The WLB is amazing at the IRS and most jobs can’t compete with it. SD1 is correct that you would be capped by the GS scale, so if money is very high on your priorities then M&A would be the better route.
I guess that really only matters if your going to make a permanent career out of it. Just like any other job, you don’t have to stay there forever and externals will hire you back. Also many positions are open within the IRS so once you get your foot in the door, you can apply to other internal positions very easily and even go management or executive route where there is higher pay and not on the Gs scale.

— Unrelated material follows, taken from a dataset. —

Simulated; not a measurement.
{"formula": "K2Fe(SO4)2·2H2O", "space_group": "P-1", "property": "infrared spectrum", "method": {"name": "r²SCAN+U (U = 2.5 eV on Fe), from the harmonic vibrations at Γ and the Born charges, with those charges from Berry phases, and with the electronic permittivity in HSE06", "program": "dft", "known_error": "In our tests of r²SCAN on 200 measured infrared and Raman lines of 41 crystals, half of the frequencies were within 1.6% and nine in ten within 7%, soft ones worst, but no intensity was compared with a measurement; none of those tests was on a magnet."}, "notes": ["In our tests HSE06's electronic permittivity was 5% below the measured one in MnO, and 7 to 25% below PBEsol+U's in four oxides.", "By symmetry, the optical modes are 57Ag, seen in Raman spectra alone; and 54Au, seen in infrared spectra alone.", "Only a few kinds of bond are examined in naming a mode's motion, so it may also stretch others.", "The lines are at their harmonic, transverse frequencies. Stability away from Γ wasn't calculated. Intensities are areas, averaged over directions and for a mole of the formula as it's written. A relative one has the largest as 100, and is null where symmetry forbids the line. Only the main shares of the kinetic energy are given.", "Harmonic stretches of bonds to H lie several per cent above the real ones.", "The remaining notes are on the crystal's structure and ground state.", "In our tests on oxides, the gap in r²SCAN with a U missed measured ones by 0.5 eV on average, and was about as often too wide as too narrow.", "r²SCAN+U can choose the wrong magnetic order, or give one to a crystal that really has none."], "caution": "Some of these results are doubtful; see the notes after them.", "values": {"infrared_active_lines": 54, "strongest_line_cm-1": 1042, "its_intensity_km_per_mol": 1506, "total_intensity_km_per_mol": 12889, "highest_polar_longitudinal_frequency_cm-1": 3628, "lines": [{"frequency_cm-1": 66, "symmetry": "Ag", "relative_intensity": null, "raman_active": true, "kinetic_energy": "O 48%, K 41%"}, {"frequency_cm-1": 67, "symmetry": "Au", "relative_intensity": 0, "raman_active": false, "kinetic_energy": "O 42%, K 37%, S 21%", "motion": "shifts SO₄ groups"}, {"frequency_cm-1": 71, "symmetry": "Ag", "relative_intensity": null, "raman_active": true, "kinetic_energy": "O 46%, K 31%"}, {"frequency_cm-1": 74, "symmetry": "Ag", "relative_intensity": null, "raman_active": true, "kinetic_energy": "O 43%, K 35%, S 15%"}, {"frequency_cm-1": 88, "symmetry": "Ag", "relative_intensity": null, "raman_active": true, "kinetic_energy": "K 45%, O 36%"}, {"frequency_cm-1": 95, "symmetry": "Ag", "relative_intensity": null, "raman_active": true, "kinetic_energy": "O 65%, S 16%, K 16%"}, {"frequency_cm-1": 96, "symmetry": "Au", "relative_intensity": 0, "raman_active": false, "kinetic_energy": "O 53%, K 30%"}, {"frequency_cm-1": 98, "symmetry": "Au", "relative_intensity": 2, "raman_active": false, "kinetic_energy": "K 65%, O 25%"}, {"frequency_cm-1": 106, "symmetry": "Ag", "relative_intensity": null, "raman_active": true, "kinetic_energy": "O 43%, Fe 27%, K 21%"}, {"frequency_cm-1": 107, "symmetry": "Ag", "relative_intensity": null, "raman_active": true, "kinetic_energy": "O 42%, K 30%, Fe 15%"}, {"frequency_cm-1": 109, "symmetry": "Au", "relative_intensity": 2, "raman_active": false, "kinetic_energy": "K 48%, O 38%"}, {"frequency_cm-1": 113, "symmetry": "Ag", "relative_intensity": null, "raman_active": true, "kinetic_energy": "K 47%, O 35%"}, {"frequency_cm-1": 120, "symmetry": "Au", "relative_intensity": 1, "raman_active": false, "kinetic_energy": "O 47%, K 43%"}, {"frequency_cm-1": 120, "symmetry": "Ag", "relative_intensity": null, "raman_active": true, "kinetic_energy": "O 61%, K 21%"}, {"frequency_cm-1": 123, "symmetry": "Au", "relative_intensity": 0, "raman_active": false, "kinetic_energy": "K 44%, O 39%"}, {"frequency_cm-1": 126, "symmetry": "Ag", "relative_intensity": null, "raman_active": true, "kinetic_energy": "O 46%, K 27%"}, {"frequency_cm-1": 128, "symmetry": "Ag", "relative_intensity": null, "raman_active": true, "kinetic_energy": "K 52%, O 31%"}, {"frequency_cm-1": 130, "symmetry": "Au", "relative_intensity": 0, "raman_active": false, "kinetic_energy": "K 45%, O 26%, Fe 25%"}, {"frequency_cm-1": 135, "symmetry": "Au", "relative_intensity": 3, "raman_active": false, "kinetic_energy": "O 47%, K 40%"}, {"frequency_cm-1": 140, "symmetry": "Ag", "relative_intensity": null, "raman_active": true, "kinetic_energy": "O 46%, K 38%"}, {"frequency_cm-1": 143, "symmetry": "Au", "relative_intensity": 1, "raman_active": false, "kinetic_energy": "O 57%, K 26%"}, {"frequency_cm-1": 148, "symmetry": "Ag", "relative_intensity": null, "raman_active": true, "kinetic_energy": "K 58%, O 36%"}, {"frequency_cm-1": 157, "symmetry": "Au", "relative_intensity": 3, "raman_active": false, "kinetic_energy": "O 56%, K 33%"}, {"frequency_cm-1": 158, "symmetry": "Ag", "relative_intensity": null, "raman_active": true, "kinetic_energy": "O 57%, K 29%"}, {"frequency_cm-1": 158, "symmetry": "Au", "relative_intensity": 3, "raman_active": false, "kinetic_energy": "O 55%, K 28%"}, {"frequency_cm-1": 162, "symmetry": "Ag", "relative_intensity": null, "raman_active": true, "kinetic_energy": "O 48%, Fe 32%, K 16%"}, {"frequency_cm-1": 165, "symmetry": "Au", "relative_intensity": 0, "raman_active": false, "kinetic_energy": "O 77%", "motion": "turns SO₄ groups"}, {"frequency_cm-1": 168, "symmetry": "Au", "relative_intensity": 4, "raman_active": false, "kinetic_energy": "O 53%, K 24%, Fe 16%"}, {"frequency_cm-1": 168, "symmetry": "Ag", "relative_intensity": null, "raman_active": true, "kinetic_energy": "O 65%, K 27%", "motion": "turns SO₄ groups"}, {"frequency_cm-1": 173, "symmetry": "Au", "relative_intensity": 7, "raman_active": false, "kinetic_energy": "O 63%, K 21%"}, {"frequency_cm-1": 174, "symmetry": "Ag", "relative_intensity": null, "raman_active": true, "kinetic_energy": "O 61%, K 24%"}, {"frequency_cm-1": 184, "symmetry": "Ag", "relative_intensity": null, "raman_active": true, "kinetic_energy": "O 70%"}, {"frequency_cm-1": 185, "symmetry": "Au", "relative_intensity": 10, "raman_active": false, "kinetic_energy": "O 74%"}, {"frequency_cm-1": 187, "symmetry": "Au", "relative_intensity": 3, "raman_active": false, "kinetic_energy": "O 71%, S 15%"}, {"frequency_cm-1": 189, "symmetry": "Ag", "relative_intensity": null, "raman_active": true, "kinetic_energy": "O 73%"}, {"frequency_cm-1": 201, "symmetry": "Au", "relative_intensity": 4, "raman_active": false, "kinetic_energy": "O 78%", "motion": "shifts H₂O groups"}, {"frequency_cm-1": 205, "symmetry": "Ag", "relative_intensity": null, "raman_active": true, "kinetic_energy": "O 80%"}, {"frequency_cm-1": 208, "symmetry": "Ag", "relative_intensity": null, "raman_active": true, "kinetic_energy": "O 72%"}, {"frequency_cm-1": 211, "symmetry": "Au", "relative_intensity": 4, "raman_active": false, "kinetic_energy": "O 58%, Fe 32%"}, {"frequency_cm-1": 217, "symmetry": "Au", "relative_intensity": 10, "raman_active": false, "kinetic_energy": "O 76%"}, {"frequency_cm-1": 220, "symmetry": "Ag", "relative_intensity": null, "raman_active": true, "kinetic_energy": "O 62%, Fe 20%"}, {"frequency_cm-1": 235, "symmetry": "Ag", "relative_intensity": null, "raman_active": true, "kinetic_energy": "O 83%", "motion": "shifts H₂O groups"}, {"frequency_cm-1": 240, "symmetry": "Au", "relative_intensity": 2, "raman_active": false, "kinetic_energy": "O 80%"}, {"frequency_cm-1": 243, "symmetry": "Au", "relative_intensity": 9, "raman_active": false, "kinetic_energy": "O 53%, Fe 42%"}, {"frequency_cm-1": 243, "symmetry": "Ag", "relative_intensity": null, "raman_active": true, "kinetic_energy": "O 60%, Fe 36%"}, {"frequency_cm-1": 264, "symmetry": "Au", "relative_intensity": 8, "raman_active": false, "kinetic_energy": "O 75%, H 16%", "motion": "shifts H₂O groups"}, {"frequency_cm-1": 270, "symmetry": "Ag", "relative_intensity": null, "raman_active": true, "kinetic_energy": "O 69%", "motion": "shifts H₂O groups"}, {"frequency_cm-1": 325, "symmetry": "Au", "relative_intensity": 2, "raman_active": false, "kinetic_energy": "O 88%", "motion": "shifts H₂O groups"}, {"frequency_cm-1": 326, "symmetry": "Ag", "relative_intensity": null, "raman_active": true, "kinetic_energy": "O 86%", "motion": "shifts H₂O groups"}, {"frequency_cm-1": 361, "symmetry": "Au", "relative_intensity": 5, "raman_active": false, "kinetic_energy": "O 68%, Fe 24%", "motion": "shifts H₂O groups"}, {"frequency_cm-1": 364, "symmetry": "Ag", "relative_intensity": null, "raman_active": true, "kinetic_energy": "O 69%, Fe 23%", "motion": "shifts H₂O groups"}, {"frequency_cm-1": 432, "symmetry": "Ag", "relative_intensity": null, "raman_active": true, "kinetic_energy": "O 98%", "motion": "bends SO₄ groups"}, {"frequency_cm-1": 433, "symmetry": "Au", "relative_intensity": 1, "raman_active": false, "kinetic_energy": "O 92%", "motion": "bends SO₄ groups"}, {"frequency_cm-1": 436, "symmetry": "Ag", "relative_intensity": null, "raman_active": true, "kinetic_energy": "O 99%", "motion": "bends SO₄ groups"}, {"frequency_cm-1": 443, "symmetry": "Au", "relative_intensity": 1, "raman_active": false, "kinetic_energy": "O 97%", "motion": "bends SO₄ groups"}, {"frequency_cm-1": 453, "symmetry": "Ag", "relative_intensity": null, "raman_active": true, "kinetic_energy": "O 65%, H 33%", "motion": "bends SO₄ groups"}, {"frequency_cm-1": 466, "symmetry": "Au", "relative_intensity": 13, "raman_active": false, "kinetic_energy": "O 72%, H 26%", "motion": "bends SO₄ groups"}, {"frequency_cm-1": 472, "symmetry": "Ag", "relative_intensity": null, "raman_active": true, "kinetic_energy": "O 97%", "motion": "bends SO₄ groups"}, {"frequency_cm-1": 482, "symmetry": "Ag", "relative_intensity": null, "raman_active": true, "kinetic_energy": "O 53%, H 45%"}, {"frequency_cm-1": 484, "symmetry": "Au", "relative_intensity": 1,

One thing I would recommend is assuming you like ITS, don’t go for a generic RA position. Try to find a cross border - revenue agent position because your skills should overlap and further your experience. If your try a generic RA position, they typically give the international work to a CBA (it’s more procedures than logical thinking that determine this unfortunately).
Also don’t apply for a GS13 go for a 14 (15s are very rare in LB&I) and also negotiate your step if you do get a tentative offer (this is very important). Don’t take the step 1 or whatever they try to give you.
Yah 30% is tough, I left before they trued up the salaries so it’s was like 3.5% paycut for me but felt like a no-brainer cuz I was paid for 40 hours a week.
In your case it’s a trade off of personal time vs money…what are you valuing more at this point in your life? Also don’t forget that you can always leave. Doing some time away from PA helps get your sanity back/ provides you with different perspective and if it’s not right for you then you make another move that works for you.
Whether IRS experience is highly viewed or not, don’t forget you still have 10 years of experience in PA which has a high value and it doesn’t diminish the moment you leave and working at the IRS doing TP work is still valuable experience despite what some people may say.
Do you actually have offers? As someone who is involved in hiring M&A/planning people, it’s a pretty strange company that’s hiring for a M&A position and looking people that well don’t have any M&A experience.
I think you missed the part where I mentioned I have worked on a number of M&A transactions even though I'm in international tax. Typically in our office if clients don't want to pay the M&A price, it gets booted to our team because we will do the work for less.